There was a report on a masquerade ball held at the Masonic Hall, and a piano recital and other social events, but nothing about the war until page four.
On page four, we find some references to the war. After reporting on the health of A.C. Kennett, there was the news that Miss Marion Weston Cottle, a lawyer with offices in North Conway and Boston, offered to lead a cavalry regiment of women in case of war.
Page five had an article with the provacative headline “Danger from German Invasion” that explored the question of farmers in NH.
The North Conway Loan and Banking Co. was on the cover of the paper again in the next week’s edition on April 12. This time it included a photo
In this first issue since the declaration of war there were a number of notices for patriotic meetings, flag raising events, and a proclamation for a day of fasting.

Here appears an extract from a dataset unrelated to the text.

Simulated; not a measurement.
{"formula": "C22H16Cl2CuN8O8", "space_group": "P-1", "property": "Bader charges", "method": {"name": "r²SCAN+rVV10, with Bader's analysis of the density", "program": "our DFT code", "known_error": "In our tests on over 100 crystals, our DFT code's and VASP's mean charges of an element differed by 0.01 e in the median, and by about 0.3 e at most, in perchlorates, where our DFT code's match a calculation with all the electrons."}, "notes": ["Sites are numbered by element in the order of the structure's list, and are given only where an element's atoms differ by 0.05 e or more.", "A Bader charge is not an oxidation state: in a salt it's usually smaller, and in an alloy it also counts how the atoms share the space.", "Our own script averages the atoms' charges, and gives any maximum of the density on a bond between two like atoms of a non-metal or metalloid to those atoms.", "The remaining notes are on the crystal's structure and ground state.", "Without a U, the gap in r²SCAN+rVV10 of a compound with moments on an open d shell can be several times too narrow.", "r²SCAN+rVV10 can choose the wrong magnetic order, or give one to a crystal that really has none."], "caution": "The crystal's structure or ground state is in some doubt; see the notes after the results.", "structure": {"cell": {"a": 7.329, "b": 8.921, "c": 9.683, "alpha": 93.07, "beta": 108.46, "gamma": 103.46}, "sites": [["Cu", "1a", 0, 0, 0], ["C", "2i", 0.049, 0.8092, 0.2329], ["C", "2i", 0.1354, 0.7431, 0.3551], ["C", "2i", 0.1615, 0.219, 0.8459], ["C", "2i", 0.2877, 0.5202, 0.1269], ["C", "2i", 0.3174, 0.6252, 0.0334], ["C", "2i", 0.3584, 0.4208, 0.7373], ["C", "2i", 0.3416, 0.7829, 0.4166], ["C", "2i", 0.3585, 0.9488, 0.2332], ["C", "2i", 0.4551, 0.8859, 0.3548], ["C", "2i", 0.4513, 0.4975, 0.2417], ["C", "2i", 0.4866, 0.2905, 0.9453], ["O", "2i", 0.0061, 0.2124, 0.1686], ["O", "2i", 0.032, 0.633, 0.642], ["O", "2i", 0.145, 0.9085, 0.6683], ["O", "2i", 0.2013, 0.2157, 0.4169], ["N", "2i", 0.1603, 0.9116, 0.1731], ["N", "2i", 0.221, 0.1437, 0.9594], ["N", "2i", 0.3276, 0.3149, 0.8313], ["N", "2i", 0.4191, 0.1852, 0.0218], ["H", "2i", 0.0471, 0.6632, 0.4036], ["H", "2i", 0.1396, 0.4517, 0.1149], ["H", "2i", 0.1987, 0.6486, 0.9444], ["H", "2i", 0.2301, 0.4351, 0.6518], ["H", "2i", 0.3839, 0.0805, 0.6001], ["H", "2i", 0.4129, 0.7344, 0.5132], ["H", "2i", 0.4413, 0.0313, 0.1822], ["H", "2i", 0.4249, 0.4131, 0.3142], ["Cl", "2i", 0.007, 0.2206, 0.3204]], "relaxed_in": "r²SCAN+rVV10", "starting_structure": "a measured one from the Crystallography Open Database"}, "values": {"mean_charges_e": {"Cu": 1.18, "C": 0.31, "O": -1.06, "N": -1.02, "H": 0.12, "Cl": 3.3}, "charges_of_unlike_sites_e": {"C1": 0.54, "C2": 0.02, "C3": 1.01, "C4": -0.01, "C5": 0.01, "C6": 0.38, "C7": -0.01, "C8": 0.51, "C9": -0.01, "C10": 0.04, "C11": 0.92, "N1": -1.3, "N2": -0.76, "N3": -1.36, "N4": -0.66, "H1": 0.11, "H2": 0.1, "H3": 0.14, "H4": 0.14, "H5": 0.13, "H6": 0.09, "H7": 0.17, "H8": 0.11}, "mean_basin_volumes_Å3": {"Cu": 9.9, "C": 9.9, "O": 17.3, "N": 12.7, "H": 5.7, "Cl": 5.4}}, "ground_state": {"method": "r²SCAN+rVV10", "program": "our DFT code", "energy_above_hull_meV_per_atom": 538, "magnetic_order": "ferromagnetic", "kind_of_order_is_decided_in_this_method": false}, "notes_on_the_results": {"notes": ["The remaining notes are on the crystal's structure and ground state.", "The magnetic order is undecided, since the lowest states are too close to rank with confidence. The spins lie 7.3 Å or more apart and hardly couple, so they would be paramagnetic at all but the lowest temperatures."]}, "run_times": {"this_property": ["Our DFT code, r²SCAN+rVV10 single point with Bader charges (57 atoms, 80 k-points, spin-polarised): 3.9 min on 16 vCPUs (Intel Xeon)."]}}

Still no headline about the declaration itself,
In probably the longest and most detailed report about war preparations to date, (April 12, page 5) there was the news that New Hampshire College Professor W.C.O’Kane had been appointed to the state committee on the conservation of the food supply. He was to use his knowledge of “economic entomolgy” or applied study of insects to help insure adequate food for the war effort.

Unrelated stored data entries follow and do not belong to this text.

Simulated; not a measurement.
{"material": "amorphous C₅₈H₃₀Si₁₂ at 1.740 g/cm³", "nominal_atomic_percent": {"C": 58.0, "H": 30.0, "Si": 12.0}, "how_its_cells_were_made": "Learned potentials (NEPs) cooled 6 melts of about 126 atoms (starting temperature 3800 K) at 8.3 K/ps, at the stated density. Of several coolings of each, the amorphous one of lowest energy was annealed by the learned potential PET-MAD. The amorphous ones were 1 from NEP89. VASP, in r²SCAN+rVV10 without spin, then relaxed each glass's atoms at 0 K. Springs hindered gas molecules from forming while it was hot. The density is an input. So fast a quench leaves far more dangling bonds than a real film has, and the composition may really crystallise or unmix.", "caution": "Some of these results are doubtful; see the notes after them.", "no_result": "Its thermal conductivity was to be calculated by the theory of Allen and Feldman, in r²SCAN+rVV10 by our DFT code. Our mean needs 3 amorphous cells with a value, and it had 1.", "notes_on_the_results": {"caution": ["Some or all of this glass's cells have partly unmixed, into domains about as wide as a cell. So the values can depend on the cell's size, and needn't be a uniform glass's."], "remarks": ["5 of the 6 melts ended with crystallites or stacked layers, and are left out."]}, "run_times": ["r²SCAN+rVV10 relaxation, perturbation theory and Allen–Feldman sums in our DFT code (126 atoms): 668 s on 16 vCPUs (AMD EPYC)."]}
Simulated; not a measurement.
{"formula": "La5In4Ga", "space_group": "P4/mmm", "property": "plasma frequency and Fermi velocity", "method": {"name": "r²SCAN", "program": "The DFT code and BoltzTraP2 26.3.1", "known_error": "In our tests on 28 metals, its plasma frequencies missed the measured ones by 13% in the median and were mostly too high, most of all in the magnets Fe and FeSn, at 1.7 and 2.6 times the measured."}, "notes": ["BoltzTraP2 interpolated the bands from 497 irreducible k-points. The sums over the Fermi surface are at 300 K, without spin–orbit coupling. The plasma frequency is Drude's, unscreened. All electrons are taken to have one mean free path λ, which isn't calculated. Correlations that make electrons heavier are left out."], "values": {"plasma_frequency_eV": 3.05, "rms_fermi_velocity_1e5_m_per_s": 4.87, "resistivity_times_mean_free_path_1e-16_ohm_m2": 34.1, "lowest_plasma_frequency_eV": 2.77, "highest_plasma_frequency_eV": 3.18, "resistivity_times_mean_free_path_along_best_axis_1e-16_ohm_m2": 30.4, "resistivity_times_mean_free_path_along_worst_axis_1e-16_ohm_m2": 44.8}, "structure": {"cell": {"a": 3.888, "c": 19.927}, "sites": [["La", "1a", 0, 0, 0], ["La", "2g", 0, 0, 0.205], ["La", "2g", 0, 0, 0.409], ["In", "2h", 0.5, 0.5, 0.1026], ["In", "2h", 0.5, 0.5, 0.3066], ["Ga", "1d", 0.5, 0.5, 0.5]], "relaxed_in": "r²SCAN", "starting_structure": "a calculated one from the Alexandria database"}, "ground_state": {"method": "r²SCAN", "program": "dft", "energy_above_hull_meV_per_atom": 32, "magnetic_order": "none"}, "notes_on_the_results": {"notes": ["The plasma frequency is 3.18 eV in the ab plane and 2.77 along c, with a root mean square of 3.05. On their own k-mesh, these sums have 0.45 states per eV and atom at the Fermi level.", "The resistivity times λ is 30.4 × 10⁻¹⁶ Ω m² in the ab plane and 44.8 along c, with a harmonic mean of 34.1."]}, "run_times": {"this_property": ["r²SCAN single point with band energies (10 atoms, 144 k-points, bands at 44 k-points): 24 s on 4 vCPUs (AMD EPYC).", "r²SCAN single point with band energies, 6 runs (10 atoms, 144 k-points): from 11 s (bands at 84 k-points) to 26 s (bands at 320 k-points) on 16 vCPUs (AMD EPYC), summing to 2.0 min.", "BoltzTraP2, band interpolation and Boltzmann transport, 4 runs (10 atoms, 11 bands): from 8 s (44 irreducible k-points) to 10 s (497 irreducible k-points) on 4 vCPUs (AMD EPYC), summing to 37 s.", "Together these used 37 vCPU-minutes."]}}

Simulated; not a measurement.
{"formula": "Sr2ZrSnO6", "space_group": "Fm-3m", "property": "lattice thermal conductivity", "of": {"temperature_K": 300}, "method": {"name": "harmonic phonons by finite displacements in r²SCAN", "program": "Our DFT code for the forces and phonopy 4.13 for the interpolation, with our own scripts for the force constants and sums", "known_error": "In our tests of r²SCAN, 11 of 136 crystals with a measured structure had an imaginary mode, and in 7 crystals whose lowest mode was at 20i to 73i cm⁻¹, VASP's lay within 9 cm⁻¹ of it."}, "notes": ["The values leave out spin–orbit coupling.", "The remaining notes are on the crystal's structure and ground state.", "The gap in r²SCAN is typically 20 to 30% too narrow, by our tests."], "caution": "Some of these results are doubtful; see the notes after them.", "values": {"conductivity_W_per_m_K": null}, "structure": {"cell": {"a": 8.204}, "sites": [["Sr", "8c", 0.25, 0.25, 0.25], ["Zr", "4a", 0, 0, 0], ["Sn", "4b", 0.5, 0.5, 0.5], ["O", "24e", 0.2518, 0, 0]], "relaxed_in": "r²SCAN", "starting_structure": "a calculated one from the Materials Project"}, "ground_state": {"method": "r²SCAN", "program": "our DFT code", "energy_above_hull_meV_per_atom": 33, "magnetic_order": "none"}, "notes_on_the_results": {"notes": ["No conductivity was calculated, since the Boltzmann equation needs every phonon to be real.", "There are imaginary modes at 7 of the 8 wavevectors that were calculated. The lowest calculated mode is 162i cm⁻¹ at Γ. It has 100% of its kinetic energy on O. O moves furthest. So the crystal would distort at 0 K, unless zero-point motion prevents it. Heat can make such a structure stable, which harmonic phonons can't show.", "The remaining notes are on the crystal's structure and ground state.", "The crystal lies 33 meV per atom above another structure of this formula, one from Alexandria in space group P2_1/c."]}, "run_times": {"this_property": ["Our DFT code, r²SCAN single point, 13 runs: from 10 s (10 atoms, 4×4×4 k-mesh) to 35 s (20 atoms, 32 k-points) on 4 vCPUs (Intel Xeon), summing to 6.1 min.", "Our DFT code, r²SCAN single point, 25 runs (40 atoms, 16 k-points): 8 to 32 s each on 16 vCPUs, summing to 5.4 min.", "Our DFT code, r²SCAN DFPT permittivity and Born charges with their ground state (10 atoms, 4×4×4 k-mesh, further k-points of its own for the field's response): 22 s on 4 vCPUs (Intel Xeon).", "phonopy, phonon spectrum and thermal properties from given force constants (10 atoms): 4 s on 4 vCPUs (AMD EPYC).", "phonopy, phonon density of states from given force constants (10 atoms): 5 s on 4 vCPUs (AMD EPYC).", "Together these used 1.9 vCPU-hours."]}}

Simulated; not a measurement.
{"formula": "NiMn2O4", "space_group": "Imma", "property": "band gap and magnetic moments under pressure", "method": {"name": "r²SCAN+U (U = 2.4 eV on Ni and 1.7 eV on Mn), from cells of slightly less and more volume with the shape and atoms relaxed, at 0 K", "program": "dft", "known_error": "In our tests of r²SCAN on nine mostly stiff crystals without moments, the gap's dE/d ln V was on average 1.0 eV from the measured one and its dE/dP 7 meV per GPa, though a soft crystal's error per GPa can be many times that, and those tests say nothing of a magnet's slopes."}, "notes": ["The remaining notes are on the crystal's structure and ground state.", "In our tests on oxides, the gap in r²SCAN with a U missed measured ones by 0.5 eV on average, and was about as often too wide as too narrow.", "r²SCAN+U can choose the wrong magnetic order, or give one to a crystal that really has none."], "caution": "Some of these results are doubtful; see the notes after them.", "values": {"gap_slope_with_pressure_meV_per_GPa": 0.3, "gap_slope_with_log_volume_eV": -0.06, "least_direct_gap_slope_with_log_volume_eV": -0.33, "log_moment_slope_with_log_volume": 0.28, "hydrostatic_bulk_modulus_GPa": 175}, "measured": ["Measured on NiMn2O4 (Fd-3m): bulk modulus 206 GPa."], "structure": {"cell": {"a": 5.885, "b": 5.921, "c": 8.516}, "sites": [["Ni", "4a", 0, 0, 0], ["Mn", "4c", 0.25, 0.25, 0.25], ["Mn", "4e", 0, 0.25, 0.6149], ["O", "8h", 0, 0.0324, 0.2468], ["O", "8i", 0.2329, 0.25, 0.027]], "relaxed_in": "r²SCAN+U (U = 2.4 eV on Ni and 1.7 eV on Mn)", "starting_structure": "a calculated one from the Materials Project"}, "ground_state": {"method": "r²SCAN+U", "program": "dft", "energy_above_hull_meV_per_atom": 17, "band_gap_eV": 0.55, "magnetic_order": "ferrimagnetic"}, "notes_on_the_results": {"notes": ["With 2% less and more volume (steps of 0.02 in ln V), and the shape and atoms relaxed, in the same magnetic order, the pressure changes by +3.67 and −3.34 GPa, which is a bulk modulus of 175 GPa. Each 1% of volume changes a by 0.32%, b by 0.36% and c by 0.32%.", "The r²SCAN+U gap changes by +2 meV when squeezed and by −1 meV when stretched, so dE/d ln V is −0.06 eV and dE/dP is 0.3 meV per GPa.", "The least direct gap changes by +7 meV when squeezed and by −6 meV when stretched, so its dE/d ln V is −0.33 eV and its dE/dP is 1.9 meV per GPa.", "The integral of the spin density's size, which is 1.44 μB per atom, changes by −0.57% when squeezed and by +0.57% when stretched, so d ln m/d ln V is 0.28. The net moment doesn't change.", "A slope of under 1 eV in the volume is within the method's error, so even its sign is unsure.", "The remaining notes are on the crystal's structure and ground state.", "The crystal lies 17 meV per atom above another structure of this formula, one built by analogy with a form of NiAl₂O₄, in space group P4_122."]}, "run_times": {"this_property": ["r²SCAN+U relaxation in a fixed cell, 6 runs (14 atoms, 245 k-points, spin-polarised): from 12 s (1 step) to 78 s (4 steps) on 16 vCPUs (AMD EPYC), summing to 2.8 min.", "r²SCAN+U single point with band energies, 3 runs (14 atoms, 245 k-points, bands at 60 k-points, spin-polarised): 11 to 13 s each on 16 vCPUs (AMD EPYC), summing to 36 s.", "Together these used 54 vCPU-minutes."]}}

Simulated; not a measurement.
{"formula": "Rb2InI3", "space_group": "C2/m", "property": "electric field gradients and quadrupole couplings", "method": {"name": "r²SCAN+rVV10", "program": "dft", "known_error": "In our tests on 74 crystals, 83 quadrupole couplings of various elements lay typically 10% from the measured ones, and within 25% four times in five, though small ones can be far off."}, "notes": ["The gradients are for atoms at rest. Vzz is the tensor's principal value of largest size. A coupling is the size of eQVzz/h, for the isotope's tabulated quadrupole moment Q (Stone, IAEA, INDC(NDS)-0833, 2021). A site's number counts its element's sites in the structure's order.", "Spin–orbit coupling is left out, which can move the gradients at and beside In and I. In our tests it moved some heavy elements' by next to nothing, and Bi's in Bi₂Se₃ by over half.", "The remaining notes are on the crystal's structure and ground state.", "The gap of a halide in r²SCAN+rVV10 is typically 25 to 35% too narrow, by our tests."], "structure": {"cell": {"a": 8.784, "b": 15.223, "c": 8.796, "beta": 109.48}, "sites": [["Rb", "2a", 0, 0, 0], ["Rb", "2d", 0, 0.5, 0.5], ["Rb", "4g", 0, 0.3353, 0], ["In", "4h", 0, 0.1675, 0.5], ["I", "4i", 0.2387, 0, 0.7398], ["I", "8j", 0.249, 0.1706, 0.2589]], "relaxed_in": "r²SCAN+rVV10", "starting_structure": "a calculated one from the Alexandria database"}, "values": {"sites": {"Rb1": {"Vzz_1e21_V_per_m2": -1.05, "asymmetry": 0.38, "isotope": "87Rb", "quadrupole_coupling_size_MHz": 3.4, "highest_NQR_line_MHz": 1.74}, "Rb2": {"Vzz_1e21_V_per_m2": 0.81, "asymmetry": 0.05, "isotope": "87Rb", "quadrupole_coupling_size_MHz": 2.62, "highest_NQR_line_MHz": 1.31}, "Rb3": {"Vzz_1e21_V_per_m2": -0.68, "asymmetry": 0.4, "isotope": "87Rb", "quadrupole_coupling_size_MHz": 2.18, "highest_NQR_line_MHz": 1.12}, "In": {"Vzz_1e21_V_per_m2": 0.2, "asymmetry": 0.08, "isotope": "115In", "quadrupole_coupling_size_MHz": 3.78, "highest_NQR_line_MHz": 0.63}, "I1": {"Vzz_1e21_V_per_m2": -5.53, "asymmetry": 0.16, "Vzz_axis": "towards a neighbouring Rb", "isotope": "127I", "quadrupole_coupling_size_MHz": 92.0, "highest_NQR_line_MHz": 27.4}, "I2": {"Vzz_1e21_V_per_m2": -5.67, "asymmetry": 0.16, "Vzz_axis": "towards a neighbouring Rb", "isotope": "127I", "quadrupole_coupling_size_MHz": 94.3, "highest_NQR_line_MHz": 28.2}}}, "ground_state": {"method": "r²SCAN+rVV10", "program": "dft", "energy_above_hull_meV_per_atom": 31, "magnetic_order": "none"}, "notes_on_the_results": {"notes": ["By Löwdin's projections, I1's p orbital along the axis of Vzz holds 1.91 electrons, and the two across it 1.84 each on average; I2's p orbital along the axis of Vzz holds 1.91 electrons, and the two across it 1.83 each on average. These counts move charge from anions to cations, so they compare only between sites with like neighbours, and to about 0.03 electron. In our tests an imbalance of under 0.2 electron followed the gradient poorly."]}, "run_times": {"this_property": ["r²SCAN+rVV10 single point with electric field gradients (12 atoms, 80 k-points): 18 s on 16 vCPUs (Intel Xeon).", "r²SCAN+rVV10 single point (12 atoms, 80 k-points): 14 s on 16 vCPUs (Intel Xeon).", "Together these used 8.5 vCPU-minutes."]}}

Who knew there was such a thing as “economic entomology?” This is in fact the same professor O’Kane mentioned in previous blog who embarked on a one hundred mile circuit in the White Mountains with Arthur Walden and his sled dog teams to study gypsy moths and their impact on the forest.
There was an article with the title, “Hurry-ups, Take Notice” warning that you can not marry to get out of your military obligation.
So there it is, all the news that’s fit to print from Conway’s local newspaper.
However, there were also many other dramatic and revolutionary movements going on at the same time not mentioned in The Reporter.
One hundred years ago this month Marcel Duchamp created one of the most famous sculptures of all time. Hugo Ball presented Dada performances at the Voltaire in Zurich Switzerland.
Ironically, Lenin lived in exile close to the Cabaret Voltaire. The current issue of the Smithsonian magazine, details the triumphant return train trip Lenin took back to Russia to take power.
As we mentioned in a previous blog about the news from March 1917, Russian Czar Nicholas II abdicated his throne on March 15. The Reporter published the following editorial on March 22, “The world has made history fast the past week. The revolution in Russia, changing a dynasty of over 300 years existence to practically a republic was done in the twinkling of an eye, so to speak, and that without any bloodshed practically. It is a dream long held by the mass of the Russian poulace come true. And it is a conceded fact that if the people had had the reigns of government the past ten years or more in some of those central European countries there would have been no such barbarous war as the one now being waged. Germany is trembling in the balance lest the Russian revolution spread to the Kaiser’s domain. Let is come - the sooner the better. And when it does come the end of the war will come quick.”
Well it did come, and soon, but was it for the best? and did it help end the war quick?